Tonight my spouse proclaimed – ‘You haven’t cleaned the bathroom in 44 years – of which I responded – I’m quite humble about these things and go about without fanfare – no need to brag!
Look, I am man – I only see things in my limited field of vision. The bathroom is totally out of focus – I barely see the carpet in my office which at times looks as if the living dead come there to hibernate.
I see my computer, my Smartphone clearly – my iPad through a glaze of greasy fingerprints. I see my piano like my eyesight was 50/50 – I never miss. My rack of movies from a distance is an Adam and Eve garden of delights in fact ‘No Country for Old Men’ and ‘There Will Be Blood’ sit there like gargoyles guarding voyeur perimeter.
I have never missed target hitting the recliner spot on. I don’t complain about a thing – in fact, I’ve forgotten how to complain. I’m easy around the house. I bring you coffee in the morning, listen to your compelling news mash ups. I rarely believe you when you say the weather tomorrow will be catastrophic; I will in all likelyhood engage without warning - maybe one day to my peril.
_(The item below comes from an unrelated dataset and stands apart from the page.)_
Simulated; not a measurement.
{"formula": "InVSe2", "space_group": "P-6m2", "property": "magnetic ground state among collinear orders", "method": {"name": "r²SCAN", "program": "dft", "known_error": "On metals of V to Ni other than oxides and halides in our tests, it told rightly whether a magnet has a net moment or is an antiferromagnet in 82 of 96, made strong magnets' net moments 14% too large on average, and gave moments to 13 of 22 that have no magnetic order. Its competing phases and elements may have used any of our builds. Put on one zero, their energies agreed within 0.13 meV per atom in nine of ten, but about one magnetic run in fifty ended in another state."}, "notes": ["The moments are spins alone, and a site's is that within a sphere whose radius is about 0.4 of its atom's shortest bond.", "Plain r²SCAN's moments in the antiferromagnetic metals that we tested were about right where the measured ones are large, but 1 to 2 μB too high where those are about 2 μB or less. Plain r²SCAN also gives moments, small or large, to many metals that have no magnetic order.", "Without a U, r²SCAN can turn an insulating sulfide or selenide with moments into a metal, as r²SCAN did GaV₄S₈ in our tests, though most such metals had no gap in HSE06 either."], "caution": "Some of these results are doubtful; see the notes after them.", "values": {"magnetic_order": "antiferromagnetic", "kind_of_order_is_decided_in_this_method": true, "net_moment_μB_per_formula_unit": 0.0, "site_moments_μB": {"V": [1.26, -1.26, 0.96, -0.96], "Se": [0.08, -0.08, 0.04, -0.04]}, "list_of_orders": [{"order": "spins opposed in 1/3 of the V–V pairs at 3.34 Å and all at 9.16 Å", "energy_meV_per_magnetic_atom": -59}, {"order": "the ground state's order (spins opposed in 1/3 of the V–V pairs at 3.34 Å and half at 9.16 Å)", "energy_meV_per_magnetic_atom": -59}, {"order": "spins opposed in 1/3 of the V–V pairs at 3.34 Å and none at 9.16 Å", "energy_meV_per_magnetic_atom": -56}, {"order": "spins opposed in 2/3 of the V–V pairs at 3.34 Å and all at 9.16 Å", "energy_meV_per_magnetic_atom": -41}, {"order": "parallel spins (0.5 μB on V)", "energy_meV_per_magnetic_atom": 0}]}, "structure": {"cell": {"a": 3.375, "c": 9.164}, "sites": [["In", "1a", 0, 0, 0], ["V", "1d", "1/3", "2/3", 0.5], ["Se", "2g", 0, 0, 0.3305]], "relaxed_in": "r²SCAN", "starting_structure": "a calculated one, made by putting other elements into a structure from the Materials Project or the Crystallography Open Database and relaxing it with the learned potential PET-OMat"}, "ground_state": {"method": "r²SCAN", "program": "dft", "energy_above_hull_meV_per_atom": 180}, "notes_on_the_results": {"notes": ["By their coarse meshes of k-points, the list's energies can be several meV off.", "Spins are opposed in 1/3 of the V–V pairs at 3.38 Å. The spins form (101) layers 2.8 Å apart, two up and two down.", "This is the lowest state found from ten collinear starts. The list's distances and energies, per V, are from rougher runs with fewer k-points, on the structure relaxed from parallel spins. With the two compared states relaxed and with the full k-points, this state lies 73 meV per V below parallel spins. The order that is lowest in the list has no final run to set against this one, so the pattern of the opposed spins is in doubt. The list leaves out further states, from −35 up.", "In its magnetic order, a distortion strains the crystal by up to 0.4% and shifts atoms by up to 0.03 Å, which is averaged out in the structure that is given."]}}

You can try and rearrange me but no matter which parts you reassemble I will still come out oblong. I am man – garden variety – you can purchase at Home Hardware.
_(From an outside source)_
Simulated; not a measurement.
{"formula": "TlLuS2", "space_group": "R-3m", "property": "electronic permittivity and Born charges", "method": {"name": "HSE06 perturbation theory, with the ions held, on the structure from r²SCAN", "program": "dft", "known_error": "In our tests of HSE06 on 19 crystals without moments, the electronic permittivity was typically 2% from the measured one, and at worst 35% too low."}, "notes": ["The indices and the reflectance, at normal incidence, hold well below the gap and above the vibrations, and the polarisability is by Clausius and Mossotti's relation. A single permittivity is a mean over directions, and the single index and the reflectance follow from the mean electronic permittivity. The principal indices are listed lowest first, and the birefringence is their spread.", "Tensors have x along a and y in the plane of a and b, and a Born tensor is that of the atom at its site's listed position, with a row for each direction of the field.", "The structure's stability wasn't tested in HSE06.", "The values leave out spin–orbit coupling.", "The remaining notes are on the crystal's structure and ground state.", "The gap in r²SCAN is typically 20 to 30% too narrow, by our tests.", "With spin–orbit coupling a gap in r²SCAN is usually too narrow, so it needn't be nearer the real one than the gap without."], "caution": "Some of these results are doubtful; see the notes after them.", "structure": {"cell": {"a": 3.924, "c": 22.548}, "sites": [["Tl", "3a", 0, 0, 0], ["Lu", "3b", 0, 0, 0.5], ["S", "6c", 0, 0, 0.2314]], "relaxed_in": "r²SCAN", "starting_structure": "a calculated one from the Materials Project"}, "values": {"electronic_permittivity": 6.45, "refractive_index": 2.54, "principal_refractive_indices": [2.491, 2.491, 2.633], "birefringence": 0.142, "reflectance_below_the_gap": 0.189, "electronic_polarisability_Å3_per_formula_unit": 15.4, "electronic_permittivity_tensor": [[6.21, 0, 0], [0, 6.21, 0], [0, 0, 6.93]], "born_charges_e": [{"site": "Tl", "mean": 2.15, "tensor": [[1.64, 0, 0], [0, 1.64, 0], [0, 0, 3.17]]}, {"site": "Lu", "mean": 3.66, "tensor": [[4.08, 0, 0], [0, 4.08, 0], [0, 0, 2.82]]}, {"site": "S", "mean": -2.9, "tensor": [[-2.86, 0, 0], [0, -2.86, 0], [0, 0, -2.99]]}]}, "ground_state": {"method": "r²SCAN", "program": "dft", "energy_above_hull_meV_per_atom": 0, "magnetic_order": "none"}, "notes_on_the_results": {"notes": ["Where the gap without exact exchange is narrow or closed, as it is here, HSE06's electronic permittivity can be far off."]}, "run_times": {"this_property": ["HSE06 single point (4 atoms, 49 k-points): 5 s on 16 vCPUs (AMD EPYC).", "HSE06 DFPT permittivity and Born charges with their ground state (4 atoms, 49 k-points, further k-points of its own for the field's response): 40 s on 16 vCPUs (AMD EPYC).", "Together these used 12 vCPU-minutes."]}}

Forty years ago I would have ran alongside a train to just impress I’m the fastest, wrestled a land shark, beat the snot out of ten would be assailants, starred a serial killer into cuffing himself but tonight I just want to wish the pain in my right leg away. Christ sake – it’s been throbbing two weeks.
Tomorrow I will rise and let the dogs out and you will sleep. I will read the paper and you will sleep. When you rise I will have a big smile reserved for you and you will settle into the recliner warmed like angels placed soft coals underneath. All of this my love, ‘Cause I’m still, your man!